At BAE Systems’ Filton site near Bristol, as part of the Advanced Technology Centre, is the High Strain Rate Test Facility. Inside this specially designed building is the machinery that, under very controlled conditions, creates the experience of being shot at by using gas guns.
The facility started out 20 years ago with one relatively small gas gun, but has grown to host five guns of varying size and power. “As we developed the facility, we built a range of gas guns,” says David Townsend, executive scientist at the facility. “The biggest fires projectiles at 4km a second. At the other end of the range, where we’re using heavier and slower projectiles, that one can fire 20 to 30kg at 100m per second.” As the five guns share some common parts, only two can be used at any one time.

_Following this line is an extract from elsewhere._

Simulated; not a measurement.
{"formula": "TiNBr", "space_group": "Pmmn", "property": "point defect", "of": {"defect": "Br vacancy"}, "method": {"name": "HSE06 supercell at one k-point, with the atoms held where r²SCAN+rVV10 left them after a search in PBEsol, and corrected for its size", "program": "VASP 6.6.1, with our DFT code for the band gap and the permittivities, and pydefect 0.10.1 for the correction", "known_error": "Seven anion vacancies' levels were 0.5 eV from measured ones on average."}, "notes": ["Charges from +1 to −1 were calculated, in a supercell of 48 atoms whose images lie 10.3 Å apart. There, at one mean-value k-point, away from Γ, VASP relaxed five defect structures with PBEsol, and then, with r²SCAN+rVV10, the best at each charge that the defect held. A relaxation stops, often at its first step in the second functional, once it is predicted to gain under 4 meV more in the first or 8 meV in the second, and that gain is counted. One that runs out of steps may have up to 50 meV left. The size correction (after Kumagai and Oba) uses a static permittivity of 5 to 78 by axis.", "A shallow level's depth isn't the hybrid's own, since the model takes its mass and permittivity from the study in r²SCAN."], "caution": "Some of these results are doubtful; see the notes after them.", "values": {"host_band_gap_eV": 1.6, "stable_charges": [1, 0], "further_charges_may_be_stable": true, "transition_levels": [{"charges": "+1/0", "above_valence_band_eV": 1.59, "below_conduction_band_eV": 0.01, "kind": "shallow donor"}]}, "structure": {"origin_choice": 2, "cell": {"a": 3.354, "b": 3.913, "c": 8.333}, "sites": [["Ti", "2a", 0.25, 0.25, 0.0903], ["N", "2b", 0.25, 0.75, 0.041], ["Br", "2b", 0.25, 0.75, 0.6718]], "relaxed_in": "r²SCAN+rVV10", "starting_structure": "a measured one from the Crystallography Open Database"}, "ground_state": {"method": "r²SCAN+rVV10", "program": "our DFT code", "energy_above_hull_meV_per_atom": 0, "magnetic_order": "none"}, "notes_on_the_results": {"notes": ["VASP then ran HSE06 on two of the defect's structures and on the perfect cell, with the atoms held. Those are the states that were stable in r²SCAN or might become so, and the hybrid hasn't tested any other charge. The valence-band top is the perfect cell's highest level, moved by r²SCAN's step from its k-point to the true top, and the gap of 1.6 eV is HSE06's by our DFT code.", "As the Fermi level rises through the gap, the defect's charge goes from +1 to 0. (+1/0) is shallow: no deeper state of its electron was found, and a hydrogen-like model with a calculated band mass of 0.4 free-electron masses binds it by roughly 0.01 eV. No negative state was found to be stable in the gap.", "Counting from the valence-band top, the study from r²SCAN+rVV10's energies, in the same gap, has (+1/0) shallow, about 0.01 eV from the conduction-band bottom by a hydrogen-like model.", "At a charge of +1, its 2 nearest Ti (at first 2.60 Å away) move about 0.15 Å outwards, and its nearest N (at first 3.08 Å away) moves about 0.2 Å inwards.", "In HSE06 some of the charge is in a band at a charge of 0, so that state is left out.", "These further numbers aren't settled. A state at a charge of 0 isn't counted, since some of the charge is in a band. If it is counted, then by HSE06's own states, at +1 and 0, (+1/0) lies 0.16 eV inside the conduction band. The energy of so spread an electron depends on the cell. At its one k-point, the perfect crystal's lowest empty level lies 0.44 eV above the conduction-band bottom, and the electron gains up to 0.15 eV by exchange with itself.", "The study in r²SCAN has these doubts, which the hybrid hasn't tested. With the Fermi level at the valence-band top, N on Br's site and a distant vacancy of N together cost 4.0 eV less, so there this vacancy may turn into such a pair.", "The remaining notes are on the crystal's structure and ground state.", "At its size, the gap in r²SCAN+rVV10 is typically 20 to 40% too narrow, by our tests, and can be under half the real one."]}, "run_times": {"this_property": ["Our DFT code, r²SCAN single point, 2 runs (6 atoms): 5 s (336 k-points) and 7 s (80 k-points) on 4 vCPUs.", "Our DFT code, r²SCAN single point with band energies, 2 runs (6 atoms, 210 k-points): 4 s (bands at 12 k-points) and 13 s (bands at 219 k-points) on 4 vCPUs.", "Our DFT code, HSE06 single point (6 atoms, 128 k-points): 12 s on 16 vCPUs (Intel Xeon).", "Our DFT code, r²SCAN single point with band energies (6 atoms, 216 k-points, bands at 4 k-points): 7 s on 4 vCPUs (Intel Xeon).", "Our DFT code, r²SCAN DFPT Γ-point phonons, permittivity and Born charges with their ground state (6 atoms, 210 k-points, 1,666-point k-mesh for the density and further k-points of its own for the field's response): 2.3 min on 16 vCPUs (Intel Xeon).", "pydefect, finite-size charge corrections, 5 runs: 2 s each on 4 vCPUs (AMD EPYC), summing to 10 s.", "Its runs, timed or not, include those on the perfect crystal, and the semilocal search for the defect's structures."]}}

Gas guns work on the principle of pumping gas, usually helium, into a chamber until very high pressure levels are reached. The pressure is released directly onto a sabot – effectively an open carrier for the projectiles – which is propelled through the gun’s barrel until it hits a stop close to the barrel’s opening. At this point the sabot is halted and the projectiles continue forward, into the material sample. The trigger mechanism consists of a diaphragm made of oxygen-free copper, which is pushed to its specified breaking point during the build-up to each firing. Having burst to allow the gas to shoot towards the sabot, a new one is installed for each shot.
The largest gun, which has been in use for 15 years, is a two-stage design. “Essentially it is two guns back-toback,” says Townsend. “The first generates movement through a build-up of high pressure gas, and that feeds into a piston.” This further amplifies the speed with which the sabot is sent forward.
The gas used is helium, which is stored at 7,000bar before release. This provides enough energy for speeds of up to 4km a second, which equates to just less than 9,000mph. This is sufficient for most of the centre’s testing needs, says Townsend, adding that 1,500 shots are fired per year, on about 100 different test subjects.
However, faster speeds are possible for certain experiments. “To get higher speeds we would use hydrogen, if we wanted to look at collisions caused by space debris,” says Townsend.